What needs to be done
Going down the data below, set down exactly the line with "Compound; System; Method; Remark; Result" and each line after it through the line with "First-principles data"; no other lines.

Given information
☆ ☆ ☆ ☆ ☆

L10 FePd in P4/mmm, no spin by PBE → D(E) averaged from about 0.4 eV below to about 0.4 eV above EF 2.161 states/eV per atom
Sn5CuO6 in Cm by LAK → D(E) averaged from about 0.4 eV below to about 0.4 eV above EF 0.241 states/eV per atom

Computed values

Calculations on Ba2Au in C2/m with r2SCAN meta-GGA yield a calculated VBM–CBM gap of 0.00 eV.
With AM05, we obtain for Al4As3Sb in R3m a calculated VBM–CBM gap of 0.68 eV.
With HISS, we obtain for GaGe2Sb in I-42d (remark: doubtful) a calculated VBM–CBM gap of 0.75 eV.
Calculations on Y3HfO in Pm-3m with r2SCAN meta-GGA yield a calculated VBM–CBM gap of 0.00 eV.
Calculations on MoN2F4 in P-1 (+0.8% strain applied along the [100] axis) with HSE06 hybrid DFT yield a calculated VBM–CBM gap of 2.18 eV.
Calculations on Ca2VAsO7 in Cm (+0.5% uniaxial strain along [100]) with r2SCAN meta-GGA yield a calculated VBM–CBM gap of 3.96 eV.
With PBEsol+D3, we obtain for Na3LiH4Se4 in P1 a calculated VBM–CBM gap of 2.63 eV.
With HSEsol, we obtain for Si5C in P3m1 (pressure: 2 GPa) a calculated VBM–CBM gap of 0.00 eV.
As measured, WSi2 (hexagonal, P6222) has a band gap of 0.4 eV (film, resistivity vs temperature). Calculations on C40 WSi2 with r2SCAN meta-GGA (remark: doubtful: the gap is so narrow that the bands may be crossed or inverted) yield a calculated VBM–CBM gap of 0.12 eV.
Calculations on Sr2SnF8 in C2/m with HSE06 hybrid DFT yield a calculated VBM–CBM gap of 6.93 eV.
Calculations on Hf4SnPN2 in P-6m2 with HISS yield a calculated VBM–CBM gap of 0.00 eV.
With HSE06 hybrid DFT, we obtain for CdZn5O6 in P31m (on the lattice of MgZn5O6) a calculated VBM–CBM gap of 2.20 eV.
With HSE06 hybrid DFT, we obtain for Zr3S4Se2 in Cm a calculated VBM–CBM gap of 1.43 eV.
With optB88-vdW, we obtain for Ca2Ag3Ga in Cm a calculated VBM–CBM gap of 0.00 eV.
With DD-r²SCANH+SOC, we obtain for Sn6SiO8 in F-43m a calculated VBM–CBM gap of 2.80 eV.
Calculations on Al4NP2As in Pmm2 (-0.5% strain applied along the [001] axis) with HLE17 yield a calculated VBM–CBM gap of 1.52 eV.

Computed values

With optB88-vdW, we obtain for ordered Hf0.5Ti0.5Se1.25S0.75 [P1] (remark: doubtful: it includes the strain energy of another functional's geometry) a mixing energy relative to HfTiS4 and HfTiSe4 in the C2/c structure of 3.583 meV atom⁻¹.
DFT results

Compound; System; Method; Remark; Result
an O vacancy with added S near the interface of amorphous SiO2 on amorphous InGaZnO4 (model 2); 0.5 Å into the amorphous InGaZnO4 from interface 2; HISS; "one site in one model; the defect moves or rebonds away from this site; a lower structure may be missing; not checked against measurements"; "binding energy (positive if bound) relative to a free S atom (Fermi level at the VBM of amorphous InGaZnO4) -1.89 eV; binding energy (positive if bound) relative to a free S atom (Fermi level at mid-gap of amorphous InGaZnO4) 0.61 eV; binding energy (positive if bound) relative to a free S atom (Fermi level at the CBM of amorphous InGaZnO4) 4.16 eV"
an O vacancy with added S near the interface of amorphous HfO2 on amorphous In3GaZn2O8; 0.5 Å into the amorphous In3GaZn2O8 from interface 1; DFT-HSE06; "one site in one model; not checked against measurements"; "binding energy (positive if bound) relative to a free S atom (charge +1 before and after) 2.71 eV; binding energy (positive if bound) relative to a free S atom (charge 0 before and after) 3.42 eV; binding energy (positive if bound) relative to a free S atom (Fermi level at the CBM of amorphous In3GaZn2O8) 3.42 eV"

First-principles data

[PBE0] Bi1 K1 Se2 [R-3m], structure from r2SCAN with the rVV10 vdW correction: calculated direct gap E_g^dir = 2.71 eV; vs lab value: Bi1 K1 Se2 (alloy, Fm-3m): band gap = 0.84 eV (diffuse reflectance)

DFT results

At the r²SCAN+rVV10 level, GeBPO₅ (P2₁/c) shows a density of 3.51 g cm⁻³, an energy relative to competing phases of 71 meV per atom and a cohesive energy of 5.69 eV per atom.
According to r2SCAN meta-GGA, Ba₂Mg₃Sn₂ (Cmcm) has an atomic volume of 32.8 A^3/atom.
According to r²SCAN+U, Na3Cu3O4 (C2/m) has an atomic volume of 12.1 A^3/atom.
At the r²SCAN+rVV10 level, NiHfSe₄ (P2) shows a computed band gap of 0.16 eV.
According to r2SCAN meta-GGA, Hf₅B₂ (P-6m2) has a ΔHf of -0.41 eV per atom.
According to r²SCAN+U, NiRuSbO₆ (Cmmm) has a ΔHf of -1.39 eV per atom.
At the r²SCAN+rVV10 level, ZrO(C2O4) (P4/nmm) shows a computed lowest direct bandgap of 2.53 eV.
According to the learned potential PET-OMATPES, at its own relaxed structure and not DFT's, GdO (Pnma) has a MLIP-relaxed volume of 20.95 A^3/atom, an E_f (MLIP energies, MLIP-relaxed geometries) of -2.991 eV per atom and an energy relative to competing phases from a machine-learning potential at its own optimized geometries of 122 meV per atom.
At the r²SCAN+rVV10 level, ZrMo₂O₇ (P2₁/c) shows a ΔHf of -2.56 eV per atom.
At the r2SCAN meta-GGA level, Sr₂AsI (R-3m) shows a density of 4.33 g cm⁻³, an energy relative to competing phases of -60 meV per atom and a cohesive energy of 3.63 eV per atom.
At the r²SCAN+rVV10 level, FeGeS2 (C222) shows a max. atomic moment of 3.13 μB, a μ_0M_s of 0.00 T and an energy of the lowest non-ferromagnetic order relative to the ferromagnetic state of -200 meV per magnetic atom.
According to r2SCAN meta-GGA, Ge5Si3O16 (C2) has an atomic volume of 14.4 A^3/atom.
According to r²SCAN+rVV10, SiS3 (C2) has a computed lowest direct bandgap of 2.70 eV.
According to r2SCAN meta-GGA, the (10-14) surface of AuIrO2 (R-3m) has a work function of 6.11 eV.
According to r²SCAN+rVV10, YBiCoS5 (Pmn21) has a density of 5.52 g cm⁻³, an energy relative to competing phases of 149 meV per atom and a cohesive energy of 4.35 eV per atom.
At the r2SCAN meta-GGA level, Nb4MnFeGe (P2/m) shows an incompressibility of 171 GPa.
At the HSE06 hybrid DFT level, carbon dioxide (C2) shows a computed lowest direct bandgap of 7.45 eV.
According to r²SCAN+rVV10, Hg₂ZnS₃ (P1) has a density of 6.95 g cm⁻³, an energy relative to competing phases of 23 meV per atom and a cohesive energy of 2.53 eV per atom.
At the r2SCAN meta-GGA level, Sr2MgAlN3 (P-1) shows an atomic volume of 15.3 A^3/atom.
At the r2SCAN meta-GGA level, Cr₃Se₄ (R-3) shows a ΔHf of -0.72 eV per atom.
At the DFT (PBEsol) level, Y₂Fe₃Ru (R-3m) shows an incompressibility of 133 GPa.
At the r²SCAN+rVV10 level, Zn3Fe2Al4Te12 (Cm) (remark: the magnetic order is undecided) shows a max. atomic moment of 3.29 μB, a μ_0M_s of 0.00 T, a magnitude of the spin polarization at the Fermi level of 0.00 % and an energy of the lowest non-ferromagnetic order relative to the ferromagnetic state of -4 meV per magnetic atom.
At the r²SCAN+DMFT on the frontier bands at 600 K level, perovskite CaMoO₃ (bands: r2scan, kelvin: 600) shows an instantaneous on-site magnetic moment along a single axis from dynamical mean-field theory applied to the frontier bands of 1.6 μB.
At the r²SCAN+rVV10 level, CaC₂As₂ (P-1) shows a ΔHf of -0.48 eV per atom.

According to PBEsol, Sc-doped wurtzite GaN (41.7% of cations replaced), dopants in full columns along [0001] (stress-free, Ga28Sc20N48 cell, single domain) (remark: the same calculation in r2SCAN+rVV10 missed its lab check) has a piezoelectric coefficient d$_{33}$ of 17.3 pm/V, a piezoelectric coefficient d$_{31}$ of -6.6 pm/V, a piezoelectric coefficient d$_{15}$ of -3.3 pm/V and an effective d33,f of a film clamped by its substrate, along c of 9.47 pm/V.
formula, symmetry, case, method, remark, shortest Y–neighbor distance in the first coordination shell [Å], distance from yttrium to the furthest atom in its first coordination sphere [Å]
Y2GeO5, C2/c, -, DFT-PBEsol, -, 2.190, 2.613
LaYAl₂O₆, R32, (101̄0)-plane biaxial strain: -3%, DFT-PBEsol, "doubtful: the cells may differ in a second way, such as a distortion that only some of them made, so their differences needn't come from the stated change", 2.285, 2.311
YGaAl₄N₆, Cm, -, DFT-PBE, -, 2.140, 2.307
YInN₂, Cm, -, DFT-PBEsol, -, 2.350, 2.442
YSc₂Al₃N₆, C2/m, -, DFT-PBEsol, -, 2.283, 2.287
YGa₂AlN₄, Pm, -, DFT-PBEsol, -, 2.137, 2.285
Y₃Sc₄N₇, Cm, -, DFT-r2SCAN, -, 2.297, 2.452
Y₂Sc₃N₅, C2/m, -, DFT-PBEsol, -, 2.323, 2.424
YAl₃O₆, C2/m, -, DFT-PBE, -, 2.231, 2.377
M-YNbO₄, -, -, DFT-PBEsol, -, 2.294, 2.403
La₃YO₆, Pm, -, DFT-r2SCAN, -, 2.238, 2.256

Computed values

DFT (r2SCAN) predicts that the (102) surface of CeNi2Si2 (I4/mmm) has a surface energy of 1.60 J/m2. DFT (r2SCAN) gives the Ti2C(10-14) surface (R-3m, #166) a surface energy of 2.04 J/m2. DFT (r2SCAN) predicts that LuMnSn2 (Pbam, #55) has a shear modulus of 46 GPa and a Young's modulus of 113 GPa. r²SCAN+rVV10 predicts that RbNbO(AsO4)Cl (P4/nmm) has a magnetic moment of 0.00 μB/atom. hybrid DFT (HSE06) gives Ba3Al2P4 (Pnma) a computed band gap of 2.02 eV. evGW0 gives ZnHfN2 (P3m1, #156) a computed band gap of 3.50 eV. DFT (r2SCAN) predicts that Ca4FeO6 (R-3c, #167) has a formation energy of -2.73 eV/atom. DFT-PBEsol predicts that ZrTa2N (P4/nmm) has a bulk modulus of 222 GPa. DFT (r2SCAN) predicts that the pyrite-type OsSe2(100) surface has an adsorption energy of O by r2SCAN of 1.525 eV, an adsorption energy of OOH by r2SCAN of 3.27 eV and an adsorption energy of O less that of OOH by r2SCAN of -1.75 eV. r²SCAN+rVV10 predicts that Zn2NI (Pnma, #62) has a volume of 19.5 Å³/atom. DFT (r2SCAN) predicts that BaNiSn3 (I4mm) has a formation energy of -0.49 eV/atom. r²SCAN+U gives the (11-2) surface of TiV2O4 (P-1) (on: cation) an adsorption energy of CO on a metal or metalloid ion of -1.06 eV, an adsorption energy of H2O on a metal or metalloid ion of -0.81 eV and an adsorption energy of CO on a metal or metalloid ion less that of H2O of -0.25 eV.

Computed values

Formula, Symmetry, System, Theory, Remark, Electron work function [eV], measured
Rb2PdTe2, #71, "(100) slab, 8.0 Å film", optB88-vdW, -, 3.01, -
MgZn2O3, #12, "(100) slab, 4.5 Å film", PBE+D3(BJ), -, 4.20, -
β-manganese monoboride, -, "(001) slab, 6.1 Å film", DFT-PBEsol, -, 4.90, -
CsCl-type CoFe, -, "(110) slab, 10.0 Å film", DFT-PBE, -, 4.85, -
delafossite copper indium oxide, #166, "(10-10) slab, 3.8 Å film", DFT (LDA), -, 5.28, -
LiBeIrCu, #216, "(110) slab, 3.9 Å film", DFT-PBEsol, -, 3.86, -
beta-antimony dioxide, #15, "(001) slab, 6.5 Å film", PBE+rVV10L, -, 5.08, -
VMnC, #119, "(100) slab, 3.9 Å film", PW91, doubtful, 4.28, -
Fe (elemental iron), #229, "(001) slab, 13.8 Å film", WC, -, 4.08, "work function = 4.68 eV (bcc, single crystal, (001) face)"
Sn2GeSi, #8, "(010) slab, 8.2 Å film", revPBE, -, 4.07, -
WC-type NbN, P-6m2, "(11-20) surface, 10.4 Å film", DFT-r2SCAN, -, 4.13, NbN (phase not stated): work function = 3.92 eV
η-AuSn4, #68, "(110) slab, 11.5 Å film", DFT-PBEsol, -, 4.19, -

When tetragonal BaCuFeO5Y (P4mm) is calculated with DFT (PBEsol) (remark: not the ground state; without LO-TO splitting), the highest zone-center phonon frequency is 588 cm-1. As measured, BaCuFeO5Y (alloy, P4/mmm) has a highest zone-centre phonon of 675 cm⁻¹ (300 K, Raman).
We ran r2SCAN meta-GGA on tetragonal AlGaIn2Sb4 (I-4) (remark: without LO-TO splitting) and found that its highest zone-center phonon frequency is 308 cm-1.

DFT results

HfNbO₄ (I4₁md, tetragonal) by Boltzmann equation in the hybrid HSE06 → share of the lattice thermal conductivity that is tunnelling between modes at 300 K by the Boltzmann equation in HSE06 5.13 %, mean width of the phonons, as a share of their frequency, at 300 K by the Boltzmann equation in HSE06 1.94 %
Cu2InGaS4 (I-42m) by r2SCANh → calculated least direct gap 1.30 eV, calculated band gap with spin-orbit coupling 1.28 eV, density 4.61 g/cm³, energy above competing phases 3 meV/atom
CsLiZnTe₂ (I4̄m2, tetragonal) by Slack's formula on r2SCAN+rVV10's elastic constants → lattice thermal conductivity at 300 K by Slack's formula 3.6 W/(m K)
Sm2Dy3Ge4 (P21/c) by r2SCAN → volume 24.5 Å³/atom
Mg₂IrSn(101̄2) surface (P6₃/mmc, hexagonal) by r2SCAN → work function 3.85 eV
Mo2CrIr5 (Amm2) by time-dependent r2SCAN → main peak of electron energy loss by TDDFT 29.6 eV
Cu₂AlBSe₄ (I4̄, tetragonal), gap: HSE06, wavelength: 800, thickness: 500 by r2SCAN with independent particles and HSE06's gap, where absorption reaches 1 per μm → photon energy at which absorption reaches 1 per μm 2.83 eV
K3V3O8 (P-3m1) by HSE06, on the structure from r2SCAN → electronic permittivity 3.62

☆ ☆ ☆ ☆ ☆

Answer to the exercise
Compound; System; Method; Remark; Result
an O vacancy with added S near the interface of amorphous SiO2 on amorphous InGaZnO4 (model 2); 0.5 Å into the amorphous InGaZnO4 from interface 2; HISS; "one site in one model; the defect moves or rebonds away from this site; a lower structure may be missing; not checked against measurements"; "binding energy (positive if bound) relative to a free S atom (Fermi level at the VBM of amorphous InGaZnO4) -1.89 eV; binding energy (positive if bound) relative to a free S atom (Fermi level at mid-gap of amorphous InGaZnO4) 0.61 eV; binding energy (positive if bound) relative to a free S atom (Fermi level at the CBM of amorphous InGaZnO4) 4.16 eV"
an O vacancy with added S near the interface of amorphous HfO2 on amorphous In3GaZn2O8; 0.5 Å into the amorphous In3GaZn2O8 from interface 1; DFT-HSE06; "one site in one model; not checked against measurements"; "binding energy (positive if bound) relative to a free S atom (charge +1 before and after) 2.71 eV; binding energy (positive if bound) relative to a free S atom (charge 0 before and after) 3.42 eV; binding energy (positive if bound) relative to a free S atom (Fermi level at the CBM of amorphous In3GaZn2O8) 3.42 eV"

First-principles data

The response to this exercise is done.